## EXERCISE
Reproduce exactly, from the data that follows, the line with "Relaxed structures from", the line with "P -1.821 -0.527 0.615", and every line that lies between them.
------------------------------------------------------------
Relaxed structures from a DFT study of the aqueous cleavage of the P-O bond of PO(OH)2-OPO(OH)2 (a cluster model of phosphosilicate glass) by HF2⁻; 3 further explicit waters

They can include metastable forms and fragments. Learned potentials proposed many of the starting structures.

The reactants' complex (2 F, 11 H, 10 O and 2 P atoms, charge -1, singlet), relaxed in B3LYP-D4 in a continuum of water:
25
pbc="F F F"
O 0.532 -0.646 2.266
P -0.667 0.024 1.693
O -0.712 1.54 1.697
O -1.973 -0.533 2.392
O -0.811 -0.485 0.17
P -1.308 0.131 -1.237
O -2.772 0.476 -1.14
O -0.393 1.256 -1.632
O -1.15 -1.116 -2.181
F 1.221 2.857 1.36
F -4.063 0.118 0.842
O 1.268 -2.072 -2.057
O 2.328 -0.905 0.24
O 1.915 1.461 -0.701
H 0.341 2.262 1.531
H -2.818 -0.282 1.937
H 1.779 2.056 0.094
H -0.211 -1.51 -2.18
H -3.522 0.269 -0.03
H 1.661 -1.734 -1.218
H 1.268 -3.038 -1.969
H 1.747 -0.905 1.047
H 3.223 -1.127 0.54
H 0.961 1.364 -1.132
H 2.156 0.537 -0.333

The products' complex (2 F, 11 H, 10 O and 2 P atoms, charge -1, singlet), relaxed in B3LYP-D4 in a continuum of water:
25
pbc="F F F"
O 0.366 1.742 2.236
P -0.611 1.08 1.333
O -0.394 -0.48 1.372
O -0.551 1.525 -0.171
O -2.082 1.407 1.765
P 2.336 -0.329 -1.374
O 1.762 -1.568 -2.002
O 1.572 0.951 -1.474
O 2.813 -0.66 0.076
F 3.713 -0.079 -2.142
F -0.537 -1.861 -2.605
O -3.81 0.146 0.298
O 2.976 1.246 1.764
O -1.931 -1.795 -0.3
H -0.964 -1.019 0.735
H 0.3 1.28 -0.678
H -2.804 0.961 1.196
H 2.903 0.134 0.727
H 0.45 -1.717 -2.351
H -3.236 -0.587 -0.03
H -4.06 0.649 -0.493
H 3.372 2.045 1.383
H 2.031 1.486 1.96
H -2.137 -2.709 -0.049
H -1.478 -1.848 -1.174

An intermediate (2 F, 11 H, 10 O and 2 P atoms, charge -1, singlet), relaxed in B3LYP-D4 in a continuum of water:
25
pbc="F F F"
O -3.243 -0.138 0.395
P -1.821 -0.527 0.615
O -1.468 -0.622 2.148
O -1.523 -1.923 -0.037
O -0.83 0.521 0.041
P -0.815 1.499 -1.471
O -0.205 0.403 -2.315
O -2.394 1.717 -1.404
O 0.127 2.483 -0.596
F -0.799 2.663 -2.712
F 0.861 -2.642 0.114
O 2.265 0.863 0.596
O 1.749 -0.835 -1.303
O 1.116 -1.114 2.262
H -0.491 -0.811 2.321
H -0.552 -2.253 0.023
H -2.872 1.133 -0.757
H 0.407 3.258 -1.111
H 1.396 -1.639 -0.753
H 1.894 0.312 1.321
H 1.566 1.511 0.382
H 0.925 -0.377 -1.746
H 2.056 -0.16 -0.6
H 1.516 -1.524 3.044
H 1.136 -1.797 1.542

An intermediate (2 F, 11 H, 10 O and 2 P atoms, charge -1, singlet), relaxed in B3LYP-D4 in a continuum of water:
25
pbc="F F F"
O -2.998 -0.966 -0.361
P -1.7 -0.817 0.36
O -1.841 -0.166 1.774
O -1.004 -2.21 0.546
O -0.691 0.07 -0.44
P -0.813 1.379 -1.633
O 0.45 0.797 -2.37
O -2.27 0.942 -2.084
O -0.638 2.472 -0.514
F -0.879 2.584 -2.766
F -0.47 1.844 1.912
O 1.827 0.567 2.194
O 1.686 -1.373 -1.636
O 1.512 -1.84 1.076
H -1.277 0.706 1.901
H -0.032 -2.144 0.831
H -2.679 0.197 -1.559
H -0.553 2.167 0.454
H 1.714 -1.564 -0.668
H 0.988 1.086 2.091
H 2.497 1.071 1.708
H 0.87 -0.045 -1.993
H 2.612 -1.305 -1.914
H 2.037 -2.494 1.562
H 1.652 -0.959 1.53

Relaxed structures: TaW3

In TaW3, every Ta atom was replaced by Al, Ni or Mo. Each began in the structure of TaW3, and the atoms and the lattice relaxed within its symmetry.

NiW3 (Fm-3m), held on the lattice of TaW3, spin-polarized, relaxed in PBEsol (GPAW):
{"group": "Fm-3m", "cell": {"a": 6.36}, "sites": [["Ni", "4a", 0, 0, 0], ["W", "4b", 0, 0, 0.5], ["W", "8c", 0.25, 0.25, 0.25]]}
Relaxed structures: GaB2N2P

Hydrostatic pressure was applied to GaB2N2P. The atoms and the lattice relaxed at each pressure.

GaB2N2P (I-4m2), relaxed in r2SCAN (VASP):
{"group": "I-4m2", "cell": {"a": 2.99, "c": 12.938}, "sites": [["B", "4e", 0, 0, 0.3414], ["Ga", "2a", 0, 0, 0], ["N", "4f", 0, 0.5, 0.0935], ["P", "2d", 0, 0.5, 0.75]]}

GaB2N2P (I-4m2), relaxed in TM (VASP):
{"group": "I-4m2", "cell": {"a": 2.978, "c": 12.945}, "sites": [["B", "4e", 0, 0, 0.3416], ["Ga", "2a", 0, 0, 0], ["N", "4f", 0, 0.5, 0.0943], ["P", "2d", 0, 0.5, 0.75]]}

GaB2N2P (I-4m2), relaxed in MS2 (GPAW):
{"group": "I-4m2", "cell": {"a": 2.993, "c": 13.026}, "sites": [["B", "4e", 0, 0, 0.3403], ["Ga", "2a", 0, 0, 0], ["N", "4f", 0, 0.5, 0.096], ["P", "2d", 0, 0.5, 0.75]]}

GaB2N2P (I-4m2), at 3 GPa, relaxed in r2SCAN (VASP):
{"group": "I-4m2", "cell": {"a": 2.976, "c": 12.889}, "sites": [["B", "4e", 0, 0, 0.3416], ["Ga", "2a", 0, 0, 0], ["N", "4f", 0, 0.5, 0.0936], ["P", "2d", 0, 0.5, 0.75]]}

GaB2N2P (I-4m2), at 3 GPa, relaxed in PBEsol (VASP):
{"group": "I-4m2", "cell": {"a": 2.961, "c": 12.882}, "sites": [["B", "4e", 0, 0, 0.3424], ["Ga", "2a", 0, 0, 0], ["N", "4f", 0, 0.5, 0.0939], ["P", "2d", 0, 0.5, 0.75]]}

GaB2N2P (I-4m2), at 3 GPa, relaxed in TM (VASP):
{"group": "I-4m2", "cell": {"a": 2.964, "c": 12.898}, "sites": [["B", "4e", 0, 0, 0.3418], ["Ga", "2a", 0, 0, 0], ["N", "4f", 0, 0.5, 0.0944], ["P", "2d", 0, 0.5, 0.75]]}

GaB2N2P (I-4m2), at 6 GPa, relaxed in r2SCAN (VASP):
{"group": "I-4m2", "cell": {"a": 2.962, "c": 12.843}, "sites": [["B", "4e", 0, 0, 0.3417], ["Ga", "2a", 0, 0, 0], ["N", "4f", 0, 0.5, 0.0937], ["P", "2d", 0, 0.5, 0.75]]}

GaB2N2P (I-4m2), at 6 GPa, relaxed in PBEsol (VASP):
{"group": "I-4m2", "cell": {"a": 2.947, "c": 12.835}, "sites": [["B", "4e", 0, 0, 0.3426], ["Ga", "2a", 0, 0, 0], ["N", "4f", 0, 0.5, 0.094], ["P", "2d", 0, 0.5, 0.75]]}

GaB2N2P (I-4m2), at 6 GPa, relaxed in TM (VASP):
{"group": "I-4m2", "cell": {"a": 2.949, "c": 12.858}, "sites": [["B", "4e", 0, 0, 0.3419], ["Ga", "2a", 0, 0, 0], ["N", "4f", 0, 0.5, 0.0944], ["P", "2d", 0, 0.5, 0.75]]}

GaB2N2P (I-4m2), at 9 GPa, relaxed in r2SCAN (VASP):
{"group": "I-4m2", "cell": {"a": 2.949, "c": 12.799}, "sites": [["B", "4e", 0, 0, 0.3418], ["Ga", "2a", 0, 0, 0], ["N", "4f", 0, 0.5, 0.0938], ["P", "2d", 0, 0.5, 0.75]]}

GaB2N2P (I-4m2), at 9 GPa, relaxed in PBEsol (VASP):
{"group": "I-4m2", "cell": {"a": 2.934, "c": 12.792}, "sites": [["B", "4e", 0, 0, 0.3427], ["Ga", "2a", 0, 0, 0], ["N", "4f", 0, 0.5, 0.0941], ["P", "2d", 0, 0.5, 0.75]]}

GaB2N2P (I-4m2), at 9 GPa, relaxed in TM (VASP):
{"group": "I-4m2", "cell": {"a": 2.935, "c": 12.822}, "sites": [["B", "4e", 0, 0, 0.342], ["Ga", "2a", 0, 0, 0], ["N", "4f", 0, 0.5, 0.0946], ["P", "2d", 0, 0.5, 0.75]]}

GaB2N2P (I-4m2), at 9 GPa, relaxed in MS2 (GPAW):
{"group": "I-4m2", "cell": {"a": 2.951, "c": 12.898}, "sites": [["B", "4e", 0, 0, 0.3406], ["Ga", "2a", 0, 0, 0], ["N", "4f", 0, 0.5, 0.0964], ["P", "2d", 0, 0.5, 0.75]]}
------------------------------------------------------------
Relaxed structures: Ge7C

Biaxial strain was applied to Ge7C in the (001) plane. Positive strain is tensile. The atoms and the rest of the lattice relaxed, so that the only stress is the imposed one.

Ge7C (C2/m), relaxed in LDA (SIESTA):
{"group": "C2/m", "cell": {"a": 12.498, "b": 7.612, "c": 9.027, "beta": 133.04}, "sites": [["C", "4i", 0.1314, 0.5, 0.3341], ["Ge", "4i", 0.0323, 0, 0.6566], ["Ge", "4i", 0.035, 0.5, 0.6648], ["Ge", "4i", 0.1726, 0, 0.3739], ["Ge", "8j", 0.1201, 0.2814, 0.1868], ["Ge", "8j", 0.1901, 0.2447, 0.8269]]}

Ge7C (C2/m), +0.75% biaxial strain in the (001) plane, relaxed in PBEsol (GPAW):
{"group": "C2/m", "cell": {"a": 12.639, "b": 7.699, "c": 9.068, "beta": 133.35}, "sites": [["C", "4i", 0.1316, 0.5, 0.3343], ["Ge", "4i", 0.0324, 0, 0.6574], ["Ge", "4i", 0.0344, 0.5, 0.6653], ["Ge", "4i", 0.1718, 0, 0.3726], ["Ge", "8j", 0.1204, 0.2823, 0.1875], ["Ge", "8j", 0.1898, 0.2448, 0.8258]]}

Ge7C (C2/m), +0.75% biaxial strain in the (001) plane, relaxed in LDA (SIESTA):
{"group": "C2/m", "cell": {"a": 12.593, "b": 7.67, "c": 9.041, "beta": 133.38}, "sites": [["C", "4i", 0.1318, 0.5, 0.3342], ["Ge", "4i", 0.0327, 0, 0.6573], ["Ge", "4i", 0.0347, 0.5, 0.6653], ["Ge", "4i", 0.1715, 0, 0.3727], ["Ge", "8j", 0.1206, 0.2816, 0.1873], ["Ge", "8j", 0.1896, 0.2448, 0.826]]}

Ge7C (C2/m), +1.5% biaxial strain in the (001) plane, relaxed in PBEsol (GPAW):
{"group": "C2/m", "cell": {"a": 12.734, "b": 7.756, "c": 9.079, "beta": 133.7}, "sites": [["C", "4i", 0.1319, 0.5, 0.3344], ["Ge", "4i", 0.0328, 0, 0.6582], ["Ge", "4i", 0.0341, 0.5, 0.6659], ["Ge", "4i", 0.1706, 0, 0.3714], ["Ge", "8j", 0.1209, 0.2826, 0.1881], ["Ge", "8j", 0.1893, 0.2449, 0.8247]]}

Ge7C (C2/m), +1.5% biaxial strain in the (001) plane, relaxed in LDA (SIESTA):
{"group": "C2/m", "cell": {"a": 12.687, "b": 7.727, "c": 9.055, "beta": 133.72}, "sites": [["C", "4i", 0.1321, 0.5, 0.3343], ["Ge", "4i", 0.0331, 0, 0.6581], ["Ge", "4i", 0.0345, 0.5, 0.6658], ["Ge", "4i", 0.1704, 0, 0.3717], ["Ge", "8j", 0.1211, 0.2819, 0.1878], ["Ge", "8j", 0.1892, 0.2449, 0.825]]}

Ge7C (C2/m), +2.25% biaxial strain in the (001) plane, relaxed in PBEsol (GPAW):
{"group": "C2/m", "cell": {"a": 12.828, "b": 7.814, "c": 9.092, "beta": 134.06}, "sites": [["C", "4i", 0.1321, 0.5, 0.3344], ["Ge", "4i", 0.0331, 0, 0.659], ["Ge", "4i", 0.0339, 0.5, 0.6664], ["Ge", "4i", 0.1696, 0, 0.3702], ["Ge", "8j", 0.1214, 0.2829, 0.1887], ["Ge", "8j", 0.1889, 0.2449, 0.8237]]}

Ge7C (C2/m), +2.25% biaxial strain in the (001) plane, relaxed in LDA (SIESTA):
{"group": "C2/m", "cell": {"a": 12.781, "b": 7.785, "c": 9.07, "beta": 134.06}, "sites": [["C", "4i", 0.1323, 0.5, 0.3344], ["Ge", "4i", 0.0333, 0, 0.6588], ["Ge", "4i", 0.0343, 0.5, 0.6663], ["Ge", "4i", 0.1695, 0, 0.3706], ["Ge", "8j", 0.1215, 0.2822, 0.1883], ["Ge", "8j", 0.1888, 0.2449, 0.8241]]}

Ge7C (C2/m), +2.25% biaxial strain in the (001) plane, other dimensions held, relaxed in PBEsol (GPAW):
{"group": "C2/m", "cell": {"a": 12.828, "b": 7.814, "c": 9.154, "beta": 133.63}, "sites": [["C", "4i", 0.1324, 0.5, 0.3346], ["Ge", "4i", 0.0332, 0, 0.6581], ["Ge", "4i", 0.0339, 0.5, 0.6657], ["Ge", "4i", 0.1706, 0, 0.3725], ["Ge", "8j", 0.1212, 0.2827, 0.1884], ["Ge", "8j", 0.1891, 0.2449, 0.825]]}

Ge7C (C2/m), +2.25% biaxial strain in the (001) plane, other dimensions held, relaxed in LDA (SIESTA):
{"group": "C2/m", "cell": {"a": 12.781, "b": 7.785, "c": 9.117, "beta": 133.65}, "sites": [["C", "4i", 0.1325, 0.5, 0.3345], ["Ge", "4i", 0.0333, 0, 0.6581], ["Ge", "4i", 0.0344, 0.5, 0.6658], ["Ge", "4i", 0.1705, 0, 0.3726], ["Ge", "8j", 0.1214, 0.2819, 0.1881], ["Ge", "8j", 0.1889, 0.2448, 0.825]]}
------------------------------------------------------------
## YOUR SOLUTION
Relaxed structures from a DFT study of the aqueous cleavage of the P-O bond of PO(OH)2-OPO(OH)2 (a cluster model of phosphosilicate glass) by HF2⁻; 3 further explicit waters

They can include metastable forms and fragments. Learned potentials proposed many of the starting structures.

The reactants' complex (2 F, 11 H, 10 O and 2 P atoms, charge -1, singlet), relaxed in B3LYP-D4 in a continuum of water:
25
pbc="F F F"
O 0.532 -0.646 2.266
P -0.667 0.024 1.693
O -0.712 1.54 1.697
O -1.973 -0.533 2.392
O -0.811 -0.485 0.17
P -1.308 0.131 -1.237
O -2.772 0.476 -1.14
O -0.393 1.256 -1.632
O -1.15 -1.116 -2.181
F 1.221 2.857 1.36
F -4.063 0.118 0.842
O 1.268 -2.072 -2.057
O 2.328 -0.905 0.24
O 1.915 1.461 -0.701
H 0.341 2.262 1.531
H -2.818 -0.282 1.937
H 1.779 2.056 0.094
H -0.211 -1.51 -2.18
H -3.522 0.269 -0.03
H 1.661 -1.734 -1.218
H 1.268 -3.038 -1.969
H 1.747 -0.905 1.047
H 3.223 -1.127 0.54
H 0.961 1.364 -1.132
H 2.156 0.537 -0.333

The products' complex (2 F, 11 H, 10 O and 2 P atoms, charge -1, singlet), relaxed in B3LYP-D4 in a continuum of water:
25
pbc="F F F"
O 0.366 1.742 2.236
P -0.611 1.08 1.333
O -0.394 -0.48 1.372
O -0.551 1.525 -0.171
O -2.082 1.407 1.765
P 2.336 -0.329 -1.374
O 1.762 -1.568 -2.002
O 1.572 0.951 -1.474
O 2.813 -0.66 0.076
F 3.713 -0.079 -2.142
F -0.537 -1.861 -2.605
O -3.81 0.146 0.298
O 2.976 1.246 1.764
O -1.931 -1.795 -0.3
H -0.964 -1.019 0.735
H 0.3 1.28 -0.678
H -2.804 0.961 1.196
H 2.903 0.134 0.727
H 0.45 -1.717 -2.351
H -3.236 -0.587 -0.03
H -4.06 0.649 -0.493
H 3.372 2.045 1.383
H 2.031 1.486 1.96
H -2.137 -2.709 -0.049
H -1.478 -1.848 -1.174

An intermediate (2 F, 11 H, 10 O and 2 P atoms, charge -1, singlet), relaxed in B3LYP-D4 in a continuum of water:
25
pbc="F F F"
O -3.243 -0.138 0.395
P -1.821 -0.527 0.615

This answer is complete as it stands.